To import individual partitions, a PARTITION clause can be added as demonstrated earlier. Again, here are a few examples of a partitioned table being imported by partition (using a relative path for the targeted import location for brevity):

-- original export commands -- EXPORT TABLE ManagedPartitioned PARTITION (partition1='A') TO '/export/managedpartitioned/a'; -- EXPORT TABLE ManagedPartitioned PARTITION (partition1='B') TO '/export/managedpartitioned/b';IMPORT TABLE managedpartitioned_imported PARTITION (partition1='A') FROM '/export/managedpartitioned/a'; IMPORT TABLE managedpartitioned_imported PARTITION (partition1='B') FROM '/export/managedpartitioned/b';IMPORT EXTERNAL TABLE managedpartitioned_imported PARTITION (partition1='A') FROM '/export/managedpartitioned/a'; IMPORT EXTERNAL TABLE managedpartitioned_imported PARTITION (partition1='B') FROM '/export/managedpartitioned/b';

Unlike with the previous IMPORT statements, when importing a partition, the targeted table may already exist. IMPORT will throw an error if the targeted partition already exists in the targeted table or if the partition value specified with the PARTITION clause does not match the partition values of the original table as defined in the _metadata file. For example, if you attempt to import the partition with the partition1 value of ‘A’ to the partition with partition1 value of ‘B’ or a previously unknown partition with partition1 value of ‘C’, the IMPORT command will return an error.

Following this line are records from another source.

Relaxed structures from a DFT study of Ti(NMe2)4 adsorbed on bare β-Ga2O3(010)

They can include metastable forms and reference structures, such as a clean host or a free molecule. Learned potentials proposed many of the starting structures, and made any amorphous part.

A slab (8 C, 48 Ga, 24 H, 4 N, 72 O and 1 Ti atoms), relaxed in r2SCAN+rVV10 with the first 40 atoms held:
157
Lattice="11.595 0 0 -2.9132 11.8541 0 0 0 32" pbc="T T F"
O 1.456 0.069 5.014
O 7.253 0.069 5.014
O 1.499 3.641 5.036
O 7.296 3.641 5.036
O 4.134 3.983 5
O 9.931 3.983 5
O -1.263 7.878 5.001
O 4.535 7.878 5.001
O 1.372 8.219 5.035
O 7.17 8.219 5.035
O 1.415 11.791 5.014
O 7.213 11.791 5.014
Ga 1.415 1.8 5.404
Ga 7.213 1.8 5.404
Ga -0.049 4.481 5.366
Ga 5.748 4.481 5.366
Ga 2.92 7.38 5.366
Ga 8.718 7.38 5.366
Ga 1.456 10.06 5.404
Ga 7.253 10.06 5.404
Ga 4.34 0.983 6.488
Ga 10.137 0.983 6.488
Ga 3.006 4.064 6.47
Ga 8.803 4.064 6.47
Ga -0.135 7.796 6.471
Ga 5.663 7.796 6.471
Ga -1.469 10.877 6.488
Ga 4.329 10.877 6.488
O 0.099 5.854 6.574
O 5.896 5.854 6.574
O 2.772 6.006 6.574
O 8.57 6.006 6.574
O 0.068 2.008 6.723
O 5.866 2.008 6.723
O 2.818 2.07 6.684
O 8.616 2.07 6.684
O 0.053 9.79 6.684
O 5.85 9.79 6.684
O 2.803 9.852 6.723
O 8.6 9.852 6.723
O 7.245 0.032 8.049
O 10.023 4.091 8.028
O 4.28 0.023 8.107
O 10.079 0.044 8.134
O 1.612 3.886 8.12
O 7.374 3.915 8.137
O 4.208 4.102 8.09
O -1.318 7.75 8.054
O 4.537 7.709 8.084
O 1.301 7.941 8.083
O -1.429 11.837 8.113
Ga 1.331 1.897 8.197
Ga 7.112 1.936 8.238
Ga 0.063 4.906 8.174
Ga 5.823 4.965 8.229
Ga 2.879 6.944 8.183
Ga 8.673 6.888 8.219
O 7.165 7.963 8.198
Ga 1.513 9.954 8.205
Ga 7.362 9.974 8.309
Ga 8.918 4.027 9.526
Ga -0.127 7.783 9.52
O 5.884 9.76 9.524
Ga 4.353 10.738 9.471
Ga 4.273 1.021 9.646
O 0.087 1.998 9.642
Ga 3.052 4.052 9.597
Ga 5.717 7.86 9.601
O 0.103 9.747 9.605
O 2.77 9.838 9.632
Ga 10.068 1.057 9.661
O 5.829 2.011 9.691
O 2.747 2.106 9.685
O 8.542 2.159 9.655
O 0.067 5.869 9.709
O 2.895 5.956 9.722
Ga -1.428 10.818 9.662
O 5.885 5.909 9.816
O 8.603 5.883 9.76
O 8.494 10.099 9.861
O 7.512 0.061 10.847
O -1.376 7.824 11.014
O 1.4 7.949 11.042
O 1.687 0.042 11.125
Ga 1.29 1.876 11.095
O 10.059 3.897 11.137
O 4.518 8.023 11.123
O 1.461 11.806 11.103
Ga 6.887 1.795 11.227
O 1.594 3.914 11.227
O 4.207 3.938 11.211
Ga 2.992 7.028 11.238
Ga 1.571 9.883 11.163
Ga -0.003 4.955 11.334
O 10.174 0.346 11.367
Ga 5.774 4.924 11.404
Ga 8.648 6.926 11.355
O 7.241 8.142 11.397
O 7.158 3.645 11.551
Ga 7.636 10.24 11.631
Ga -0.055 7.763 12.34
Ga 8.751 4.088 12.544
Ga 2.917 4.329 12.522
Ga 4.419 11.071 12.463
Ga 10.441 1.68 12.616
Ga 5.74 8.062 12.562
O 0.163 9.557 12.576
O 5.929 10.063 12.573
O 2.786 10.242 12.707
O 0.568 2.013 12.78
O 8.583 5.84 12.793
O 0.042 6.028 12.791
O 5.628 6.023 12.84
O 2.99 6.15 12.812
Ga -1.052 11.002 12.806
O 6.387 0.965 12.928
Ga 4.721 0.072 12.954
O 8.877 10.331 12.975
O 9.067 2.508 13.376
O 3.104 0.177 13.706
H 4.972 2.682 14.109
H 2.316 8.17 14.084
H 6.594 4.057 14.226
N 3.317 3.984 14.328
H 7.426 7.019 14.443
Ti 4.445 6.057 14.496
N 5.527 7.986 14.486
H 3.485 1.905 14.699
C 4.092 2.811 14.741
H 7.499 8.786 14.664
H 1.427 4.836 14.796
H 3.968 9.392 14.771
H 1.487 3.059 14.885
C 6.946 7.873 14.923
H 1.065 7.277 14.977
C 2.041 3.982 15.084
C 2.048 7.768 15.06
H 5.604 10.011 15.095
C 4.946 9.14 15.179
C 6.75 4.36 15.261
H 7.736 4.842 15.332
N 3.034 6.826 15.549
N 5.71 5.272 15.697
H 1.936 8.62 15.746
H 4.442 2.963 15.767
H 6.778 3.448 15.871
H 6.989 7.747 16.008
H 2.253 4.037 16.155
H 4.822 8.909 16.243
C 2.763 6.511 16.936
C 5.893 5.609 17.095
H 1.704 6.25 17.066
H 3.354 5.666 17.285
H 6.951 5.814 17.3
H 5.325 6.496 17.373
H 2.967 7.372 17.592
H 5.592 4.783 17.757

A slab (48 Ga and 72 O atoms), relaxed in r2SCAN+rVV10 with the first 40 atoms held:
120
Lattice="11.595 0 0 -2.9132 11.8541 0 0 0 25" pbc="T T F"
O 1.456 0.069 5.014
O 7.253 0.069 5.014
O 1.499 3.641 5.036
O 7.296 3.641 5.036
O 4.134 3.983 5
O 9.931 3.983 5
O -1.263 7.878 5.001
O 4.535 7.878 5.001
O 1.372 8.219 5.035
O 7.17 8.219 5.035
O 1.415 11.791 5.014
O 7.213 11.791 5.014
Ga 1.415 1.8 5.404
Ga 7.213 1.8 5.404
Ga -0.049 4.481 5.366
Ga 5.748 4.481 5.366
Ga 2.92 7.38 5.366
Ga 8.718 7.38 5.366
Ga 1.456 10.06 5.404
Ga 7.253 10.06 5.404
Ga 4.34 0.983 6.488
Ga 10.137 0.983 6.488
Ga 3.006 4.064 6.47
Ga 8.803 4.064 6.47
Ga -0.135 7.796 6.471
Ga 5.663 7.796 6.471
Ga -1.469 10.877 6.488
Ga 4.329 10.877 6.488
O 0.099 5.854 6.574
O 5.896 5.854 6.574
O 2.772 6.006 6.574
O 8.57 6.006 6.574
O 0.068 2.008 6.723
O 5.866 2.008 6.723
O 2.818 2.07 6.684
O 8.616 2.07 6.684
O 0.053 9.79 6.684
O 5.85 9.79 6.684
O 2.803 9.852 6.723
O 8.6 9.852 6.723
O 10.016 4.085 8.026
O 4.49 7.719 8.043
O -1.327 7.752 8.049
O 1.491 0.001 8.104
O 4.278 0.041 8.116
O 7.248 0.021 8.069
O 10.083 0.035 8.123
O 1.606 3.889 8.129
O 4.222 4.1 8.087
O 1.29 7.945 8.085
Ga 1.317 1.901 8.205
O 7.369 3.897 8.15
Ga 0.047 4.911 8.176
Ga 5.839 4.968 8.234
Ga 2.847 6.93 8.188
Ga 8.664 6.895 8.216
O 7.138 7.955 8.157
Ga 1.517 9.967 8.208
Ga 7.096 1.918 8.268
Ga 7.365 9.972 8.298
Ga 8.897 4.012 9.515
Ga -0.145 7.801 9.524
Ga 5.668 7.864 9.516
O 5.888 9.758 9.518
Ga 4.349 10.744 9.511
Ga 3.062 4.049 9.559
O 0.095 9.766 9.59
O 2.75 9.867 9.644
Ga 4.275 1.027 9.67
Ga 10.054 1.022 9.661
O 0.068 1.978 9.651
O 2.75 2.139 9.716
O 8.537 2.129 9.674
O 0.057 5.88 9.703
O 8.576 5.882 9.745
O 2.873 5.95 9.747
Ga -1.421 10.84 9.652
O 5.852 1.974 9.751
O 5.856 5.933 9.802
O 8.531 10.067 9.813
O 4.597 11.85 10.947
O -1.392 7.826 11.011
O 1.346 7.988 11.025
O 4.472 8.076 11.021
O 1.662 0.055 11.123
Ga 1.25 1.877 11.123
O 10.019 3.908 11.103
O 1.426 11.825 11.13
Ga 2.947 7.119 11.236
Ga 1.52 9.919 11.171
O 10.141 0.194 11.327
Ga 6.907 1.766 11.331
O 1.501 3.903 11.268
O 4.194 4.017 11.291
Ga -0.097 4.995 11.336
Ga 8.652 6.898 11.357
O 7.311 8.206 11.353
Ga 5.796 5.038 11.473
O 7.089 3.667 11.552
Ga 7.708 10.151 11.599
Ga 2.816 4.616 12.323
Ga -0.088 7.798 12.362
Ga 5.753 8.01 12.412
Ga 8.704 4.041 12.506
Ga 4.353 10.96 12.543
Ga 10.376 1.51 12.608
O 0.098 9.596 12.57
O 2.692 10.212 12.736
O 0.465 1.968 12.781
O 8.616 5.795 12.777
O 0.01 6.057 12.784
O 2.849 6.271 12.849
O 5.734 6.25 12.805
O 5.818 9.854 12.784
Ga -1.078 11.065 12.841
Ga 4.681 0.082 13
O 6.356 0.915 12.989
O 8.849 10.384 12.994
O 8.892 2.333 13.131
O 3.059 0.287 13.706

Relaxed structures from a DFT study of interstitial F in amorphous InGaZnO4 of low density (4.75 g/cm³)

They can include metastable forms and reference structures, such as a clean host or a free molecule. Learned potentials proposed many of the starting structures, and made any amorphous part.

A periodic cell (FGa24In24O96Zn24, charge -1), relaxed in r2SCAN:
169
Lattice="13.9776 0 0 0 13.9776 0 0 0 13.9776" pbc="T T T"
In 5.902 4.085 0.017
O 2.139 1.403 0.2
In 0.587 4.41 0.218
O 13.286 10.308 0.208
O 10.526 12.681 0.237
O 13.233 0.36 0.328
Zn 3.964 0.599 0.323
O 12.83 3.055 0.282
O 2.379 5.703 0.526
O 10.752 5.308 0.696
O 10.206 9.662 0.668
Ga 10.65 7.833 0.806
Ga 8.935 5.583 0.947
O 8.809 7.412 0.879
O 7.546 11.519 1.106
In 11.607 11.069 1.156
In 5.243 7.47 1.349
O 6.281 9.204 1.411
In 8.335 9.476 1.438
Zn 10.895 3.59 1.518
Ga 12.888 1.692 1.621
In 0.784 12.074 1.618
O 3.354 8.309 1.66
Ga 2.028 7.001 1.758
O 0.301 7.645 1.811
O 4.215 11.408 1.86
O 4.65 0.709 2.029
O 5.766 3.628 2.045
Ga 5.984 10.989 1.986
Zn 1.874 1.313 2.241
O 0.264 4.732 2.236
O 1.358 10.225 2.306
O 12.836 12.443 2.285
O 11.336 7.343 2.449
O 2.039 13.424 2.447
O 2.856 2.979 2.532
Ga 3.14 9.995 2.496
O 8.663 4.871 2.647
O 11.554 2.347 2.761
Ga 4.623 2.392 2.828
O 0.152 1.769 2.904
Zn 3.83 13.135 2.99
In 13.044 6.276 3.071
O 5.549 6.4 3.096
O 12.008 10.036 3.07
Ga 1.744 4.209 3.315
Zn 6.806 4.725 3.25
O 2.357 6.088 3.344
O 8.956 9.584 3.429
Zn 0.033 9.313 3.456
O 6.203 10.864 3.83
Ga 12.556 11.631 3.923
In 10.827 8.608 4.072
Ga 4.02 6.019 4.157
In 9.944 5.032 4.306
O 3.543 9.838 4.251
O 12.036 4.937 4.386
O 5.096 2.161 4.552
In 13.025 2.577 4.559
O 13.28 7.79 4.562
Ga 7.711 10.204 4.624
O 0.8 3.771 4.817
O -0.001 10.888 4.771
O 11.242 12.489 4.8
O 4.151 13.052 4.85
O 3.539 4.452 4.96
O 9.855 6.957 5.001
Zn 6.351 7.108 5.114
O 6.64 5.127 5.172
In 4.683 11.162 5.378
O 4.494 7.075 5.541
O 9.099 3.625 5.553
Zn 3.341 8.52 5.607
O 8.237 11.706 5.554
Zn 4.919 0.6 5.673
Zn 5.171 3.699 5.654
O 7.274 8.689 5.654
Zn 10.108 11.44 5.883
O 13.362 1.009 5.964
O 10.455 9.492 6.005
Zn 12.089 13.639 6.004
Zn 1.958 4.547 6.093
O 6.8 0.517 6.177
O 11.832 3.117 6.356
Zn 12.328 4.969 6.414
Zn 9.993 2.318 6.614
In 13.887 7.611 6.573
In 8.997 8.003 6.588
O 1.758 8.433 6.621
Zn 0.069 10.886 6.629
Ga 7.345 12.823 6.709
In 7.696 4.409 6.891
O 0.241 5.561 6.935
O 5.864 11.79 7.044
O 4.041 9.809 7.051
O 10.67 0.574 7.208
F 12.713 12.191 7.338
O 5.865 3.52 7.501
O 4.464 1.3 7.645
O 8.455 6.175 7.577
O 13.119 9.25 7.553
O 10.06 11.579 7.819
In 12.562 1.737 7.86
O 2.592 4.455 7.904
O 1.489 11.111 7.88
Ga 2.457 9.502 8.01
In 6.766 1.451 8.054
O 11.64 5.777 8.052
O 8.499 2.794 8.19
Zn 3.968 3.196 8.209
In 11.17 9.846 8.17
O 8.026 13.571 8.287
Zn 4.864 11.063 8.382
Ga 9.836 13.306 8.388
Ga 0.881 4.653 8.514
O 9.927 8.171 8.504
O 0.17 2.945 8.735
Ga 9.966 6.314 8.657
O 13.397 0.272 9.136
O 11.249 2.769 9.259
O 2.604 13.686 9.35
Ga 4.097 0.757 9.387
O 1.552 8.719 9.427
Zn 13.96 9.842 9.423
Ga 2.147 11.927 9.44
In 1.12 1.276 9.702
Ga 9.514 3.256 9.691
O 3.59 10.814 9.652
In 12.128 4.574 9.817
O 12.22 10.538 9.824
O 5.862 0.857 9.943
O 0.048 5.499 9.903
O 3.128 2.283 9.965
O 9.857 5.071 10.001
O 10.538 13.435 10.049
In 12.519 12.607 10.053
O 0.665 11.614 10.458
Zn 2.048 8.169 11.14
O 8.869 2.418 11.205
Zn 9.643 0.508 11.38
Zn 0.974 5.563 11.56
O 2.736 6.498 11.638
O 1.179 1.065 11.727
O 11.871 4.232 11.871
In 6.392 0.797 11.962
O 12.688 12.473 12.145
O 11.377 1.03 12.215
In 2.88 2.374 12.184
O 1.466 3.895 12.423
O 0.926 9.088 12.363
O 8.128 13.72 12.422
O 4.382 0.744 12.489
In 0.275 11.088 12.454
Ga 11.616 2.718 12.848
O 4.22 3.902 12.787
Ga 8.546 3.062 12.959
Ga 3.507 5.606 13.036
Zn 11.871 5.742 13.058
O 13.843 6.116 13.142
O 6.871 2.358 13.217
Ga 0.913 0.287 13.332
O 11.686 7.651 13.32
Ga 11.828 13.59 13.278
O 1.335 12.491 13.606
O 7.932 4.715 13.655
O 5.168 6.147 13.801
In 13.667 8.208 13.789
O 10.055 2.713 13.903
Zn 8.591 12.669 13.948

A periodic cell (FGa24In24O96Zn24, charge -1), relaxed in HSE06:
169
Lattice="13.9776 0 0 0 13.9776 0 0 0 13.9776" pbc="T T T"
In 5.897 4.085 0.004
O 2.147 1.373 0.203
In 0.563 4.447 0.208
O 13.239 10.265 0.162
O 10.533 12.661 0.237
O 13.228 0.385 0.333
Zn 3.957 0.564 0.324
O 12.821 3.073 0.266
O 2.359 5.729 0.5
O 10.74 5.308 0.702
O 10.19 9.658 0.682
Ga 10.643 7.834 0.801
Ga 8.93 5.586 0.941
O 8.805 7.412 0.88
In 11.613 11.046 1.142
O 7.522 11.505 1.094
In 5.226 7.466 1.338
O 6.268 9.193 1.397
In 8.313 9.474 1.411
Zn 10.846 3.574 1.528
Ga 12.891 1.732 1.613
O 3.356 8.305 1.704
In 0.806 12.097 1.665
Ga 2.018 7.002 1.754
O 0.294 7.63 1.771
O 4.208 11.4 1.87
O 4.652 0.706 2.029
O 5.781 3.607 2.021
Ga 5.971 10.973 1.986
Zn 1.886 1.32 2.243
O 0.255 4.754 2.224
O 1.349 10.23 2.296
O 12.843 12.407 2.266
O 11.338 7.368 2.448
O 2.868 2.985 2.546
Ga 3.128 9.999 2.515
O 2.046 13.435 2.494
O 8.683 4.859 2.642
Ga 4.634 2.389 2.822
O 11.57 2.357 2.768
O 0.161 1.794 2.887
Zn 3.845 13.14 3.01
In 13.038 6.297 3.074
O 5.551 6.371 3.055
O 11.981 10.038 3.079
Zn 6.815 4.715 3.233
Ga 1.728 4.21 3.293
O 2.372 6.065 3.318
O 8.902 9.599 3.404
Zn 0.029 9.329 3.471
O 6.17 10.851 3.833
Ga 12.537 11.632 3.914
In 10.742 8.636 4.027
Ga 4.033 6.011 4.127
In 9.93 5.067 4.317
O 3.49 9.895 4.282
O 12.002 5.007 4.395
O 5.11 2.17 4.544
In 13.066 2.537 4.572
O 13.385 7.77 4.55
Ga 7.681 10.211 4.625
O 0.802 3.777 4.804
O 13.966 10.912 4.763
O 11.233 12.498 4.784
O 4.155 13.06 4.874
O 3.562 4.473 4.975
O 9.786 6.995 4.962
Zn 6.366 7.102 5.12
O 6.661 5.127 5.164
In 4.67 11.178 5.4
O 4.505 7.106 5.475
O 8.221 11.712 5.546
O 9.13 3.672 5.592
Zn 3.352 8.538 5.609
Zn 4.912 0.623 5.684
Zn 5.189 3.707 5.651
O 7.279 8.698 5.661
Zn 10.092 11.441 5.864
O 13.371 0.983 5.964
O 10.45 9.494 5.978
Zn 12.07 13.633 6.014
Zn 1.972 4.549 6.082
O 6.787 0.515 6.203
O 11.877 3.099 6.336
Zn 12.329 4.962 6.409
Zn 10.026 2.345 6.633
In 13.914 7.604 6.562
In 8.998 8.025 6.585
O 1.788 8.386 6.649
Zn 0.1 10.898 6.622
Ga 7.336 12.821 6.715
In 7.698 4.423 6.903
O 0.232 5.557 6.944
O 5.87 11.77 7.05
O 4.039 9.807 7.08
O 10.686 0.581 7.228
F 12.742 12.193 7.308
O 5.878 3.53 7.504
O 13.132 9.237 7.534
O 8.445 6.197 7.57
O 4.469 1.32 7.664
O 10.091 11.581 7.801
In 12.59 1.723 7.857
O 2.587 4.449 7.902
O 1.494 11.076 7.926
O 11.614 5.776 8.049
Ga 2.461 9.467 8.02
In 6.768 1.455 8.062
O 8.488 2.8 8.197
Zn 3.975 3.21 8.243
In 11.193 9.851 8.152
O 8.04 13.566 8.277
Zn 4.902 11.021 8.412
Ga 9.846 13.299 8.389
Ga 0.871 4.607 8.497
O 9.936 8.19 8.486
Ga 9.951 6.332 8.65
O 0.23 2.874 8.687
O 13.383 0.262 9.166
O 11.251 2.805 9.211
O 2.612 13.675 9.347
Ga 4.1 0.756 9.393
Zn 0.014 9.871 9.405
O 1.582 8.727 9.457
Ga 2.18 11.907 9.48
In 1.127 1.237 9.713
Ga 9.515 3.264 9.683
O 3.649 10.854 9.718
In 12.087 4.601 9.817
O 12.239 10.557 9.794
O 5.868 0.846 9.943
O 0.034 5.42 9.896
O 3.135 2.268 9.99
O 9.834 5.085 9.988
In 12.511 12.608 10.088
O 10.531 13.418 10.057
O 0.694 11.604 10.496
O 8.898 2.429 11.201
Zn 2.086 8.187 11.174
Zn 9.634 0.498 11.389
Zn 0.982 5.532 11.542
O 2.736 6.48 11.624
O 1.189 1.056 11.735
O 11.82 4.225 11.857
In 6.381 0.788 11.961
O 11.355 1.023 12.246
In 2.879 2.364 12.197
O 12.712 12.485 12.164
O 0.961 9.091 12.404
O 8.106 13.717 12.427
O 4.39 0.736 12.495
O 1.475 3.885 12.453
In 0.289 11.081 12.481
O 4.214 3.894 12.794
Ga 11.594 2.719 12.853
Ga 8.537 3.077 12.94
Ga 3.499 5.596 13.028
Zn 11.841 5.735 13.053
O 13.818 6.109 13.1
O 6.862 2.38 13.165
Ga 0.903 0.282 13.338
O 11.673 7.645 13.317
Ga 11.834 13.588 13.297
O 1.312 12.488 13.646
O 7.921 4.719 13.656
O 5.153 6.146 13.798
In 13.657 8.191 13.764
O 10.031 2.72 13.901
Zn 8.591 12.662 13.951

Also interesting to note is that if you import the first partition as EXTERNAL, you can omit the EXTERNAL keyword on subsequent partition imports to that table and all partitions will be handled as part of an EXTERNAL table. However, if you omit the EXTERNAL keyword on the first partition import, then attempting to specify EXTERNAL with subsequent partition imports will generate an error complaining that the table is defined as managed.

Last thing to note about the IMPORT statement is that it allows you to copy data from the targeted import location to a new location which will serve as the go-forward path for the table. This is accomplished using the LOCATION clause:

IMPORT TABLE managedpartitioned_importedrelo FROM '/export/managedpartitioned' LOCATION '/relo/managedpartitioned';IMPORT EXTERNAL TABLE managedpartitioned_importedrelo FROM '/export/managedpartitioned' LOCATION '/relo/managedpartitioned';

As with the previous statements, the path associated with the LOCATION clause should not exist prior to the import (or if it does, it should be empty).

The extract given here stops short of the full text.